PROMPT: What is the number of lines below that contain the string "optPBE"? Give it and nothing else.

Collected data:

____________

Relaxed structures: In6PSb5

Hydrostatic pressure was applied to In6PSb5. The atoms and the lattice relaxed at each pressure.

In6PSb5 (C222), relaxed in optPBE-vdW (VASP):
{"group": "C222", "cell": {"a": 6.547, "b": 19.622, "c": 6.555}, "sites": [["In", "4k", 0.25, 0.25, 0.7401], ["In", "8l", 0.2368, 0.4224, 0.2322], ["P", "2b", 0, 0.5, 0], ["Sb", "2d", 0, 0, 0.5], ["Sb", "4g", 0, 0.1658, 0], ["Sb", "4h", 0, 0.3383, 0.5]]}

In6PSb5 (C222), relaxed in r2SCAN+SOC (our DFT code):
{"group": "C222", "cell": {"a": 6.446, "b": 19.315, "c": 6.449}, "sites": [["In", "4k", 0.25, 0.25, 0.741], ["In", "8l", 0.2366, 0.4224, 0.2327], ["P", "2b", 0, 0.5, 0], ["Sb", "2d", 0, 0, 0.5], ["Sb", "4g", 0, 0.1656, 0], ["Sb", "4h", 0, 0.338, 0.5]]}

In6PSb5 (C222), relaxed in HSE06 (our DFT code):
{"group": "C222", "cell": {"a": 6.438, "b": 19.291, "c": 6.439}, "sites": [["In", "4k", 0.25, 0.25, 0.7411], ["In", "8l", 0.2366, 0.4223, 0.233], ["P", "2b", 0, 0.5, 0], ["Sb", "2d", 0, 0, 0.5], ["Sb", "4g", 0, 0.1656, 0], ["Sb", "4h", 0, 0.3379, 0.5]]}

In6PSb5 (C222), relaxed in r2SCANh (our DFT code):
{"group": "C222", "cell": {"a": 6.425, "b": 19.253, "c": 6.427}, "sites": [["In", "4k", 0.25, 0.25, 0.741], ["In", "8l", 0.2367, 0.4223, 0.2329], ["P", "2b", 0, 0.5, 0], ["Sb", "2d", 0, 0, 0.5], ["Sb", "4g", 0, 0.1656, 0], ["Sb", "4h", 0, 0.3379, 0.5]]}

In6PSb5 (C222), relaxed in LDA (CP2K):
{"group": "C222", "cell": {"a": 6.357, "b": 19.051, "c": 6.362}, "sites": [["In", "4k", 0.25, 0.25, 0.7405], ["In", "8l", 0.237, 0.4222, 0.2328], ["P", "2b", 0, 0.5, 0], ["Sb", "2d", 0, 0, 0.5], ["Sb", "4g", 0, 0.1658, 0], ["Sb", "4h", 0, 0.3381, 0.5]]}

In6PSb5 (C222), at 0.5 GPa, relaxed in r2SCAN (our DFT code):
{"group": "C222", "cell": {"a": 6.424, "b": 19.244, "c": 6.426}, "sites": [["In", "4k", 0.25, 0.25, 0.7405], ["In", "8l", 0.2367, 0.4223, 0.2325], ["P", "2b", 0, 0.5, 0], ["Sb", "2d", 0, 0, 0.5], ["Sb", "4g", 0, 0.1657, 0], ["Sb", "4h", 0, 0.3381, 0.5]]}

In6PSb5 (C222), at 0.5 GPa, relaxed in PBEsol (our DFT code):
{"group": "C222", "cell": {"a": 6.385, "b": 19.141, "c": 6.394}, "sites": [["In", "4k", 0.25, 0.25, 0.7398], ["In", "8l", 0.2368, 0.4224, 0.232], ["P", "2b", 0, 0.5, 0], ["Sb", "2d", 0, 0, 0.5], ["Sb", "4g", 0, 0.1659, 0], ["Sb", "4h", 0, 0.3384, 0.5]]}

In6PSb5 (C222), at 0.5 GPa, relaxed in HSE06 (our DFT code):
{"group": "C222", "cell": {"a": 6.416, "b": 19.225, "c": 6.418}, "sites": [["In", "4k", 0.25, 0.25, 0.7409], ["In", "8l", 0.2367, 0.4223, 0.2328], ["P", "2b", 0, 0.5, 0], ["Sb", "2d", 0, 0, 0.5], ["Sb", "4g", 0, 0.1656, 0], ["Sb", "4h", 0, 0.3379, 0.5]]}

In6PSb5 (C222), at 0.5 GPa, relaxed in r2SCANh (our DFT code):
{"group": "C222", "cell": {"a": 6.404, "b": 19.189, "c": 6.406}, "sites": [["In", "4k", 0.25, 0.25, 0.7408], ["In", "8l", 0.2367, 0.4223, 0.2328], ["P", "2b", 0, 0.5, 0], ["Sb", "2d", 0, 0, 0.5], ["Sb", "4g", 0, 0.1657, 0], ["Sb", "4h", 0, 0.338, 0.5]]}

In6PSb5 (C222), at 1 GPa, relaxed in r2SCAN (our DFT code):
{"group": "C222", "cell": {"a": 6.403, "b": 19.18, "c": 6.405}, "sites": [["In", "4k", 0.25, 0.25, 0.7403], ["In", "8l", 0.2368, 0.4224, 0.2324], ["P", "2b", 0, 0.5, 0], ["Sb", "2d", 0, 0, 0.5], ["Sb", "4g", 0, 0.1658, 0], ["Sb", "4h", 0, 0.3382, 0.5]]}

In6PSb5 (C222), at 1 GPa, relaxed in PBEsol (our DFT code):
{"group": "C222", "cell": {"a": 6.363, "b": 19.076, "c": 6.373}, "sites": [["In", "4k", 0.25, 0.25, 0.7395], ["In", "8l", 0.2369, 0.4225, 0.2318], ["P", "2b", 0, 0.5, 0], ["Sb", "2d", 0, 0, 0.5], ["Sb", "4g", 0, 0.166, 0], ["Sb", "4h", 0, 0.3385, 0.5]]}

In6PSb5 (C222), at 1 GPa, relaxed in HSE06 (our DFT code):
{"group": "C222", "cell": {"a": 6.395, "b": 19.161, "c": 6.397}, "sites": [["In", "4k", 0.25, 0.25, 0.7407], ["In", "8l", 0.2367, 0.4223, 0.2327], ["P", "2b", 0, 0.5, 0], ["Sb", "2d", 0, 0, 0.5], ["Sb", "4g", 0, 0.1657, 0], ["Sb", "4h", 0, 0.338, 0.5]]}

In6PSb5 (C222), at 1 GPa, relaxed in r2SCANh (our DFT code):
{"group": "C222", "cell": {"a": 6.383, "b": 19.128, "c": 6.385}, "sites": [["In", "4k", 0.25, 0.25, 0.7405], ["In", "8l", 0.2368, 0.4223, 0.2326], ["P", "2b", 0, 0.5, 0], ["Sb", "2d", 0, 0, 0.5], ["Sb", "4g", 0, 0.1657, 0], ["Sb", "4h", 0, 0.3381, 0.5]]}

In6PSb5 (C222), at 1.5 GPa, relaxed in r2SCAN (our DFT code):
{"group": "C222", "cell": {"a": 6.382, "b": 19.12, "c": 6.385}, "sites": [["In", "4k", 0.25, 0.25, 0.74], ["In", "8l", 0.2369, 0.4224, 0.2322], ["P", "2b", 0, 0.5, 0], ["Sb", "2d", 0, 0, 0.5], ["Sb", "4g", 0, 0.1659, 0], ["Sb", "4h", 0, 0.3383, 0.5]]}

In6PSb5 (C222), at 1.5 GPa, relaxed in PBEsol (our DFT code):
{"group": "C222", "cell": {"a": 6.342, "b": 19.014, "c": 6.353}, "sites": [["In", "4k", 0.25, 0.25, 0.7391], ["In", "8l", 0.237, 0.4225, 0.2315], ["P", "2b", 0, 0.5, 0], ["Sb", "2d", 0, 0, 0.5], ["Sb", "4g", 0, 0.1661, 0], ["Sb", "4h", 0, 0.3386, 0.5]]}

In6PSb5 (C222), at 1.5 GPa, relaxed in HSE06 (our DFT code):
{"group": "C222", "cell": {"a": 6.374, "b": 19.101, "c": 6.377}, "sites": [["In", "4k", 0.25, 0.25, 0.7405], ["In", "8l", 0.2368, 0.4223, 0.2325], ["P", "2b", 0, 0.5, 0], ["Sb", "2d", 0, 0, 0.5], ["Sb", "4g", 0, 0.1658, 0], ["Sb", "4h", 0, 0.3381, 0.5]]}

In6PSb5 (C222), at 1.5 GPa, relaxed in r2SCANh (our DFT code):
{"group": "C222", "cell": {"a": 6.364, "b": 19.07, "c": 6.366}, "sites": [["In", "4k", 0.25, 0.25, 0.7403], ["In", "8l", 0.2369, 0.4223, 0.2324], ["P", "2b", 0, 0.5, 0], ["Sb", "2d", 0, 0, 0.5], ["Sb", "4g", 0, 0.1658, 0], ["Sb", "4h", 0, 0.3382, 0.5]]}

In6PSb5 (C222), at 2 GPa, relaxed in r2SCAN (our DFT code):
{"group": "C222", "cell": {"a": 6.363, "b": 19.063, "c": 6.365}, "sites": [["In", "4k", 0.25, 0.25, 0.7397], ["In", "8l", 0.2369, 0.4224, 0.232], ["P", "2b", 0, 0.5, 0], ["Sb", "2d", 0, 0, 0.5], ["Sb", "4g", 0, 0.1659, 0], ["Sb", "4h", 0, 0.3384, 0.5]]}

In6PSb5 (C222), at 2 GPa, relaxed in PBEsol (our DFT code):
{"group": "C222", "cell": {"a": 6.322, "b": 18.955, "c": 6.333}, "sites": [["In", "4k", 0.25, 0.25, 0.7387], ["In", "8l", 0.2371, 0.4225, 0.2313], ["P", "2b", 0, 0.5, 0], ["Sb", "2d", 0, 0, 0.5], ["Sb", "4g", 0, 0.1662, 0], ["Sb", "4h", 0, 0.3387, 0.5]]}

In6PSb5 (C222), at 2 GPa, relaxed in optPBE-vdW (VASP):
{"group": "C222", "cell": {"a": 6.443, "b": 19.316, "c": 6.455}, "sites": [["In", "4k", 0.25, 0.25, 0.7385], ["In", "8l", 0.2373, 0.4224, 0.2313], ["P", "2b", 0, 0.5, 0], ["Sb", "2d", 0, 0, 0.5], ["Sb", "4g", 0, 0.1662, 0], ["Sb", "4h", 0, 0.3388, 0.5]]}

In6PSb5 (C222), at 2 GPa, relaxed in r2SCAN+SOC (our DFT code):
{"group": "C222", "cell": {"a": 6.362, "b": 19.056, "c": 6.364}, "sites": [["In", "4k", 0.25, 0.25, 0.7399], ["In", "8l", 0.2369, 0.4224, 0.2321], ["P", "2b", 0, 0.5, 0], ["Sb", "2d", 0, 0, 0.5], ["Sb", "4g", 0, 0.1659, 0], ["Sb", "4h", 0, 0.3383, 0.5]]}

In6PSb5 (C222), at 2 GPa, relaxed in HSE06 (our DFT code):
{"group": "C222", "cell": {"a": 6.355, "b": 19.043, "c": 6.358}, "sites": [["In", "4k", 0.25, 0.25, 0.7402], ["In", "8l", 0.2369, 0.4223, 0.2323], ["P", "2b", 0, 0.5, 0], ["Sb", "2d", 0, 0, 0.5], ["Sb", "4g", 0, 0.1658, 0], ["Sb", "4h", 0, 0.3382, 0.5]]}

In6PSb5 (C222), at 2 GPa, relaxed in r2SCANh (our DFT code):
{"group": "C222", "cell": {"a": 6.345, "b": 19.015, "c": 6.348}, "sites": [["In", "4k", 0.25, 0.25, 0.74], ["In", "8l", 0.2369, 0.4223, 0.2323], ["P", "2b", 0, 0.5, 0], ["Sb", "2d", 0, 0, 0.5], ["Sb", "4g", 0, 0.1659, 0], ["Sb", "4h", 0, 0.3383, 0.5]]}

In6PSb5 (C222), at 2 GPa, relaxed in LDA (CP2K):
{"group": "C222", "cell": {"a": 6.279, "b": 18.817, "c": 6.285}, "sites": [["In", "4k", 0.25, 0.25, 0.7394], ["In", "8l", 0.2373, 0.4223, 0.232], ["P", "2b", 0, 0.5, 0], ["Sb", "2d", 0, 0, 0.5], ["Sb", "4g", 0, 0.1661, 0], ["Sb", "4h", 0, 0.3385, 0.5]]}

____________

WRITTEN RESPONSE: 2